The Rainforest Trail is a 3.7 km lightly trafficked out and back trail in Mount Rainier National Park and Mt. Baker-Snoqualmie National Forest that provides waterfall views. This trail is short but includes some steeper sections that may be unsuitable for smaller children. Bring bug spray for this hike.
Carter Falls and Madcap Falls via Longmire
The Carter Falls and Madcap Falls via Longmire hike is a 9.5 km lightly trafficked moderate hike in Mount Rainier National Park that is suitable for active children. This hike features Carter Falls and Madcap Falls and can be easily accessed from Longmire. Take care to check with the park on the status of the Nisqually bridge before heading out as it is subject to washout.
Goat Island Mountain Trail
The Goat Island Mountain Trail is a 14.0 km lightly trafficked loop trail in Mount Rainier National Park that is rated as difficult. This trail not only requires fair distance and elevation gain, but the trail is poorly defined and most hikers end up bushwhacking or experiencing navigational difficulties. Please bring a detailed map or GPS tracking with you to attempt this hike.
South Puyallup Trail
The South Puyallup Trail is a 4.7 km lightly trafficked trail in Mount Rainier National Park that is rated as easy. This trail is most often used to access the South Puyallup River Camp as part of a longer backpacking trip as the trailhead is inaccessible directly from a road, but if you’re in the area, it makes a pleasant, moderate walk on its own.
Skyscraper Pass and Burroughs Mountain via Wonderland Trail
Skyscraper Pass and Burroughs Mountain via Wonderland Trail is a 13.2 km moderately trafficked route in Mount Rainier National Park that is rated as hard. This trail delivers in terms of views, but part of the difficulty rating comes from a section of poorly defined trail that requires some bushwhacking. If you’re prepared to take it on, you’ll have the mountain to yourself!

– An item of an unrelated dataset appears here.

Predictions of a model fitted to DFT for real and hypothetical materials

When the Co$_{2}$MnAl(100) [Fm$\bar{3}$m]/Bi$_{4}$Te$_{3}$(01$\bar{1}$5) [R$\bar{3}$m] contact is calculated with ML-r2SCAN+rVV10 with HSE06 band edges (remark: this method failed a lab check), the electron barrier height is -0.01 eV. We ran ML-r2SCAN+rVV10 with HSE06 band edges on P63/mmc Ti2InN(10-10) on C2/c Y2SiO5(10-1) (remark: this method failed a lab check) and found that its electron barrier height is 1.76 eV. We ran ML-r2SCAN+rVV10 with HSE06 band edges on the Y$_{2}$C(0001) [R$\bar{3}$m]/BaS(100) [Fm$\bar{3}$m] contact (remark: this method failed a lab check) and found that its electron barrier height is -0.01 eV. We ran ML-r2SCAN+rVV10 with HSE06 band edges on Pnma Pt2Ge3(100) on I41/amd CaCrO4(110) (remark: this method failed a lab check) and found that its electron barrier height is 0.28 eV. We ran ML-r2SCAN+rVV10 with HSE06 band edges on Fm-3m Rh2P(110) on Pnnm FeAs2(010) (remark: this method failed a lab check) and found that its electron barrier height is 0.38 eV. We ran ML-r2SCAN+rVV10 with HSE06 band edges on P21/m NbSe3(001) on Pm-3m Ca3PN(110) (remark: this method failed a lab check) and found that its electron barrier height is 1.55 eV. We ran ML-r2SCAN+rVV10 with HSE06 band edges on the MnSb(10$\bar{1}$0) [P6$_{3}$/mmc]/CaMg$_{2}$As$_{2}$(0001) [P$\bar{3}$m1] contact (remark: this method failed a lab check) and found that its electron barrier height is 1.39 eV. When Pm-3m LaB6(111) on R-3m RbSmO2(0001) is calculated with ML-r2SCAN+rVV10 with HSE06 band edges (remark: this method failed a lab check; 4f levels left out), the electron barrier height is 4.25 eV. We ran ML-r2SCAN+rVV10 with HSE06 band edges on Fm-3m Ir(111) on I-42d CuAlS2(101) (remark: this method failed a lab check) and found that its electron barrier height is 1.90 eV. We ran ML-r2SCAN+rVV10 with HSE06 band edges on Fm-3m Co(110) on Fm-3m MgS(100) (remark: this method failed a lab check) and found that its electron barrier height is 1.06 eV. When the NiS(10$\bar{1}$1) [R3m]/YBO$_{3}$(100) [Cmcm] contact is calculated with ML-r2SCAN+rVV10 with HSE06 band edges (remark: this method failed a lab check), the electron barrier height is 4.18 eV. We ran ML-r2SCAN+rVV10 with HSE06 band edges on the NbTe$_{2}$(10$\bar{1}$) [C2/m]/CuBSe$_{2}$(101) [I$\bar{4}$2d] contact, coincidence cell 2 (remark: this method failed a lab check) and found that its electron barrier height is 1.91 eV. When the Ir$_{2}$Si(010) [Pnma]/BiPO$_{4}$(0001) [P3$_{1}$21] contact is calculated with ML-r2SCAN+rVV10 with HSE06 band edges (remark: this method failed a lab check), the electron barrier height is 2.36 eV. We ran ML-r2SCAN+rVV10 with HSE06 band edges on Ibam V6Si5(010) on Fm-3m CaTe(100) (remark: this method failed a lab check) and found that its electron barrier height is 0.69 eV. We ran ML-r2SCAN+rVV10 with HSE06 band edges on the Ti(0001) [P6$_{3}$/mmc]/SnO(001) [P4/nmm] contact (remark: this method failed a lab check) and found that its electron barrier height is -0.11 eV. When P42/mnm RuO2(110) on R3c Ag3AsSe3(11-20) is calculated with ML-r2SCAN+rVV10 with HSE06 band edges (remark: this method failed a lab check), the electron barrier height is 1.18 eV. We ran ML-r2SCAN+rVV10 with HSE06 band edges on the Au(111) [Fm$\bar{3}$m]/Ca$_{2}$Sn(001) [Pnma] contact (remark: this method failed a lab check) and found that its electron barrier height is 0.53 eV. We ran ML-r2SCAN+rVV10 with HSE06 band edges on the Zr$_{5}$Si$_{3}$(0001) [P6$_{3}$/mcm]/KYS$_{2}$(0001) [R$\bar{3}$m] contact (remark: this method failed a lab check) and found that its electron barrier height is 0.70 eV. When the TiSe$_{2}$(0001) [P$\bar{3}$m1]/PbTiO$_{3}$(210) [P4mm] contact is calculated with ML-r2SCAN+rVV10 with HSE06 band edges (remark: this method failed a lab check), the electron barrier height is 2.49 eV. We ran ML-r2SCAN+rVV10 with HSE06 band edges on P63/mmc Be(0001) on P4/nmm WO3(001) (remark: this method failed a lab check) and found that its electron barrier height is -0.86 eV. We ran ML-r2SCAN+rVV10 with HSE06 band edges on the Mo$_{2}$C(101) [Pbcn]/Sr$_{2}$GeSe$_{4}$(100) [Ama2] contact, coincidence cell 2 (remark: this method failed a lab check) and found that its electron barrier height is 0.67 eV. When the Ni(100) [Fm$\bar{3}$m]/In$_{4}$Se$_{3}$(010) [Pnnm] contact is calculated with ML-r2SCAN+rVV10 with HSE06 band edges (remark: this method failed a lab check), the electron barrier height is 0.07 eV. We ran ML-r2SCAN+rVV10 with HSE06 band edges on the YbPd(110) [Pm$\bar{3}$m]/InSe(0001) [P6$_{3}$/mmc] contact (remark: this method failed a lab check) and found that its electron barrier height is 0.09 eV. When the NiSi(001) [Pnma]/SrAgP(10$\bar{1}$2) [P6$_{3}$/mmc] contact is calculated with ML-r2SCAN+rVV10 with HSE06 band edges (remark: this method failed a lab check), the electron barrier height is 0.71 eV.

Eastside Trail to Deer Creek Camp
The Eastside Trail is a 14.2 km lightly trafficked trail in Mount Rainier National Park that provides access to Deer Creek Camp and is rated as moderate. This trail is a nice nature walk on its own, but this particular arm is most often used to reach Deer Creek Camp for backpacking trips. The trail meanders along Chinook Creek underneath two peaks, making for a peaceful trip.
Camp Summerland via Wonderland Trail
The hike to Camp Summerland on the Wonderland Trail is a 13.5 km moderately trafficked out and back trail in Mount Rainier National Park that is rated as hard. This trail does have steep and tiring sections, but the beautiful views of the Cowlitz Chimneys, Tamanos Mountain, Goat Island Mountain, and Meany Crest make it very worth it. Bring lots of water and bug spray on this trail.